In Over My Head at the National Cyclocross Championships

I shouldn’t have been standing at the centre of the second row of the start line. I joked with the rider beside me, “I feel bad for the guys behind who’ll have to get around me.” In a cyclocross race, the sprint from the start line to the first corner is key. It’s easier to keep a position than to gain one, so everyone fights for that corner.

“Yeah, they’ll have to get around me, too,” said the other rider.

He was being modest. I wasn’t.

If the national cyclocross championships this past Saturday were a gunfight, I had shown up not with a pistol, or even a knife, but a rusty pair of nail clippers. Usually I race in a category called M3. The ‘M’ is for “masters,” those 35 years old and older. The ‘3’ means that the master only applies to age, not ability. It’s usually one of the largest categories in the local Sunday cyclocross races. But this was the nationals. Many of the guys I race against were smart enough to stay home. For this race, riders were just grouped by age. My category was 30 to 39. I was up against guys who are M1, two rankings higher, and elite, which means younger and faster. As for my position in the second row, a lottery put me there, and that little bit of fortune used up my luck quotient for the race.

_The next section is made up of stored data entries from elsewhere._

r²SCAN+U+rVV10 gives monoclinic BaAgCuBr5 in C2/c a silver 4d occupation number per atom of 9.7, a barycentre of the filled part of the Ag 4d band referenced to the Fermi energy of -3.27 eV, a barium 5p occupation number per atom of 6.0, a barycentre of the filled part of the Ba 5p band referenced to the Fermi energy of -12.52 eV, a copper 3d occupation number per atom of 9.7 and a barycentre of the filled part of the Cu 3d band referenced to the Fermi energy of -2.41 eV.
r²SCAN+U predicts that cubic Rb2YPuO6 in Fm-3m has a plutonium 5f occupation number per atom of 4.7, a VBM-referenced center of mass of the occupied Pu 5f partial DOS of -1.72 eV, an oxygen 2p occupation number per atom of 4.7 and a VBM-referenced center of mass of the occupied O 2p partial DOS of -1.61 eV.
r²SCAN predicts that La2GaAl in P4/mmm has a gallium 4p occupation number per atom of 1.9, a barycentre of the filled part of the Ga 4p band referenced to the Fermi energy of -1.43 eV, an aluminum 3p occupation number per atom of 1.9 and a barycentre of the filled part of the Al 3p band referenced to the Fermi energy of -1.43 eV.
r²SCAN+rVV10 predicts that rhombohedral Ce4UO8S2 in R-3m has a uranium 5f occupation number per atom of 2.5, a barycentre of the filled part of the U 5f band referenced to the Fermi energy of -2.82 eV, an oxygen 2p occupation number per atom of 4.6, a barycentre of the filled part of the O 2p band referenced to the Fermi energy of -4.27 eV, a sulfur 3p occupation number per atom of 4.3 and a barycentre of the filled part of the S 3p band referenced to the Fermi energy of -1.80 eV.
r²SCAN+U gives monoclinic Ba2NpO5 in C2/c an oxygen 2p occupation number per atom of 4.8 and a VBM-referenced center of mass of the occupied O 2p partial DOS of -1.74 eV.
r²SCAN gives BaIrGa4 in Pmma a gallium 4p occupation number per atom of 2.2 and a barycentre of the filled part of the Ga 4p band referenced to the Fermi energy of -3.31 eV.
r²SCAN+U predicts that orthorhombic YbCoO3 in Pnma has an oxygen 2p occupation number per atom of 5.0 and a VBM-referenced center of mass of the occupied O 2p partial DOS of -2.87 eV.
r²SCAN predicts that orthorhombic RuRh5Pt6 in Immm has a ruthenium 4d occupation number per atom of 7.1, a barycentre of the filled part of the Ru 4d band referenced to the Fermi energy of -3.08 eV, a rhodium 4d occupation number per atom of 8.2, a barycentre of the filled part of the Rh 4d band referenced to the Fermi energy of -2.84 eV, a platinum 5d occupation number per atom of 8.8 and a barycentre of the filled part of the Pt 5d band referenced to the Fermi energy of -3.94 eV.
r²SCAN predicts that La4IrPd in C2/c has a palladium 4d occupation number per atom of 9.2 and a barycentre of the filled part of the Pd 4d band referenced to the Fermi energy of -3.69 eV.
r²SCAN+rVV10 predicts that monoclinic Mn2TaSe6 in C2/m has a manganese 3d occupation number per atom of 5.3, a barycentre of the filled part of the Mn 3d band referenced to the Fermi energy of -3.70 eV, a tantalum 5d occupation number per atom of 3.7, a selenium 4p occupation number per atom of 4.5 and a barycentre of the filled part of the Se 4p band referenced to the Fermi energy of -3.35 eV.
r²SCAN gives orthorhombic LaEu2Rh in Cmcm a lanthanum 5d occupation number per atom of 2.1, a barycentre of the filled part of the La 5d band referenced to the Fermi energy of -1.77 eV, a lanthanum 4f occupation number per atom of 0.2, a barycentre of the filled part of the La 4f band referenced to the Fermi energy of -2.06 eV, a europium 5d occupation number per atom of 1.4 and a barycentre of the filled part of the Eu 5d band referenced to the Fermi energy of -1.43 eV.
r²SCAN+U gives rhombohedral RbCr(CO3)2 in R-3 a rubidium 4p occupation number per atom of 6.0, a VBM-referenced center of mass of the occupied Rb 4p partial DOS of -8.98 eV, a chromium 3d occupation number per atom of 4.1, a VBM-referenced center of mass of the occupied Cr 3d partial DOS of -2.03 eV, a carbon 2p occupation number per atom of 1.4 and a VBM-referenced center of mass of the occupied C 2p partial DOS of -6.44 eV.
r²SCAN+U predicts that lambda-MnO2 has a manganese 3d occupation number per atom of 4.8, a VBM-referenced center of mass of the occupied Mn 3d partial DOS of -3.65 eV, an oxygen 2p occupation number per atom of 4.8 and a VBM-referenced center of mass of the occupied O 2p partial DOS of -2.63 eV.
r²SCAN+rVV10 predicts that Rb4HI3 in P2/c has a rubidium 4p occupation number per atom of 6.0, a VBM-referenced center of mass of the occupied Rb 4p partial DOS of -10.51 eV, a hydrogen 1s occupation number per atom of 1.6, a VBM-referenced center of mass of the occupied H 1s partial DOS of -0.09 eV, an iodine 5p occupation number per atom of 5.8 and a VBM-referenced center of mass of the occupied I 5p partial DOS of -1.58 eV.
r²SCAN gives tetragonal La2IrAu3Ge4 in P4mm a lanthanum 5d occupation number per atom of 2.2, a barycentre of the filled part of the La 5d band referenced to the Fermi energy of -2.64 eV, a lanthanum 4f occupation number per atom of 0.2, a barycentre of the filled part of the La 4f band referenced to the Fermi energy of -1.91 eV, an iridium 5d occupation number per atom of 8.1 and a barycentre of the filled part of the Ir 5d band referenced to the Fermi energy of -3.03 eV.
r²SCAN+rVV10 gives orthorhombic MgZnTe2 in Pmc2_1 a zinc 3d occupation number per atom of 10, a VBM-referenced center of mass of the occupied Zn 3d partial DOS of -6.56 eV, a tellurium 5s occupation number per atom of 1.9, a VBM-referenced center of mass of the occupied Te 5s partial DOS of -10.58 eV, a tellurium 5p occupation number per atom of 5.2 and a VBM-referenced center of mass of the occupied Te 5p partial DOS of -1.92 eV.
r²SCAN+rVV10 gives monoclinic C12H12N2S2 in P2_1 a carbon 2p occupation number per atom of 2.8, a VBM-referenced center of mass of the occupied C 2p partial DOS of -4.89 eV, a hydrogen 1s occupation number per atom of 0.7, a VBM-referenced center of mass of the occupied H 1s partial DOS of -5.89 eV, a nitrogen 2p occupation number per atom of 3.6 and a VBM-referenced center of mass of the occupied N 2p partial DOS of -3.13 eV.
r²SCAN+rVV10 gives monoclinic Cs2GeTe2S in C2/m a cesium 5p occupation number per atom of 6.0, a VBM-referenced center of mass of the occupied Cs 5p partial DOS of -8.17 eV, a germanium 4s occupation number per atom of 1.3, a VBM-referenced center of mass of the occupied Ge 4s partial DOS of -9.27 eV, a germanium 4p occupation number per atom of 2.3 and a tellurium 5s occupation number per atom of 1.8.
r²SCAN predicts that Mg3Zn8Ga in R3m has a zinc 3d occupation number per atom of 10, a barycentre of the filled part of the Zn 3d band referenced to the Fermi energy of -8.08 eV, a gallium 4s occupation number per atom of 1.8, a barycentre of the filled part of the Ga 4s band referenced to the Fermi energy of -6.11 eV, a gallium 4p occupation number per atom of 3.3 and a barycentre of the filled part of the Ga 4p band referenced to the Fermi energy of -3.68 eV.
r²SCAN predicts that monoclinic LaAu2Al3 in C2/m has a lanthanum 5d occupation number per atom of 2.2, a barycentre of the filled part of the La 5d band referenced to the Fermi energy of -2.38 eV, a lanthanum 4f occupation number per atom of 0.2, a barycentre of the filled part of the La 4f band referenced to the Fermi energy of -1.98 eV, a gold 5d occupation number per atom of 9.5 and a barycentre of the filled part of the Au 5d band referenced to the Fermi energy of -5.62 eV.
r²SCAN predicts that inverse spinel Zn2SnO4 in Imma has an oxygen 2p occupation number per atom of 5.2 and a VBM-referenced center of mass of the occupied O 2p partial DOS of -3.09 eV.
r²SCAN+rVV10 gives orthorhombic CsCe2Se5 in Cmcm a cesium 5p occupation number per atom of 6.0, a barycentre of the filled part of the Cs 5p band referenced to the Fermi energy of -8.66 eV, a cerium 5d occupation number per atom of 2.0, a cerium 4f occupation number per atom of 1.1, a barycentre of the filled part of the Ce 4f band referenced to the Fermi energy of -0.76 eV and a selenium 4p occupation number per atom of 4.5.
r²SCAN+rVV10 predicts that orthorhombic Cs2HgGaI3 in Immm has a cesium 5p occupation number per atom of 6.0, a barycentre of the filled part of the Cs 5p band referenced to the Fermi energy of -9.40 eV, a mercury 5d occupation number per atom of 9.9, a barycentre of the filled part of the Hg 5d band referenced to the Fermi energy of -7.65 eV, a gallium 4s occupation number per atom of 1.7 and a barycentre of the filled part of the Ga 4s band referenced to the Fermi energy of -5.74 eV.
r²SCAN predicts that tetragonal La2CoNi3Ge4 in P-4m2 has a nickel 3d occupation number per atom of 8.9, a barycentre of the filled part of the Ni 3d band referenced to the Fermi energy of -1.99 eV, a germanium 4s occupation number per atom of 1.4, a barycentre of the filled part of the Ge 4s band referenced to the Fermi energy of -8.87 eV, a germanium 4p occupation number per atom of 3.0 and a barycentre of the filled part of the Ge 4p band referenced to the Fermi energy of -3.16 eV.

Calculated properties

Calculations on ZnTl$_{2}$Se$_{4}$ (zinc thallium selenide) (I$\bar{4}$2m, #121) with MGGAC yield a theoretical band gap of 0.94 eV.
With GLLB-SC, we obtain for Hf1 S4 Si1 (I4$_{1}$/amd, #141) a theoretical band gap of 3.15 eV.
When unstrained Ni3In (P63/mmc) is measured, the band gap is 0 eV (a metal, no gap). With HISS, we obtain for D019 Ni$_{3}$In (+3% biaxial strain in the (11-20) plane) (remark: doubtful: the cell isn't fully relaxed) a theoretical band gap of 0.00 eV.
Calculations on the V-Al compound V$_{5}$Al (Cmmm, #65) (at 10 GPa) with DFT-HSE06 yield a theoretical band gap of 0.00 eV.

After the start whistle, the riders with their gatling-gun legs did fire around me. I was about fourth from the end at the first corner. We tore along a paved path and then turned off into the woods. Like most of the others, I dismounted for the first tight, muddy turn. I got back on the bike, pedalled along. Then, for some reason of which I’m still not sure, I was doing a summersault along the side of the single track, and my bike bounced to other side. By the time I was pedalling again, everyone was out of sight.

If you are last in a race, like really last, you are an isolated particle. There’s no presence behind pushing you forward and there’s no wheel in front to draw you on. Because ’cross courses are so varied, there’s no “going for one’s personal best” for motivation, or to apply later as an ego balm. So at the back of the pack, you have this wonderful freedom to choose how you’ll lose. I’ve seen a rider mix his physical pain with his emotional dissatisfaction, which just seems sulky. Maybe there is someone at the finish line who will coo for him, “Oh, there there. You just didn’t have the legs I know you have.” I know of another rider who rides with such disdain when he’s losing. He looks back at barriers as if he overhead them say “I don’t get the deal with Daydream Nation” as he was browsing records. His performance is amusing, but he comes across like a prick. I decided to try to not look shitty and to give’er…or a least look like I was given’er.

My mind descended into its race haze. At certain points, the announcer’s words came into focus and seemed to be narrating my ride.

“Riding on the grass really saps the legs of energy, which makes going up those hills even tougher.”

Yes. Yes. Don’t remind me.

“And as a rider continues and gets more and more tired, his judgement also starts to go. The technical parts get more difficult.”

Yes. Thank you. Stop drawing people’s attention to that corner I just took too wide.

A photographer snapped a shot of me as I teetered and fell at the top of a hard climb.

“You just had to get that shot,” I said.



I did keep my wits on the barriers: dismounting, running over them and mounting smoothly. Same with the running through the swing-set sandpit. After the race, my friend had the most sincere backhanded compliment: “You did really well at the non-cycling parts.”

The only ray of hope came in the race’s second last lap. As I came down the the hill toward the start line, the second last rider didn’t seem so far away. Maybe I could catch him. I hit the gas on the paved section and went roaring into the forest. I stalked him through the woods around the twisting muddy corners. He had no idea I was gaining. Perfect. At the switchback coming out of the forest and back onto the paved path, he saw me and bolted. Maybe I could catch him in the technical section past the finish line. I had one more hellish lap to salvage something. But at the bend before the start of my last lap, a race official tweeted his whistle at me. Both my second-last nemesis and I were in danger of being lapped, which meant our races were over one lap before the others.

As my friend with the backhanded compliments would say, “Well, you did finish the race ahead of the winner.”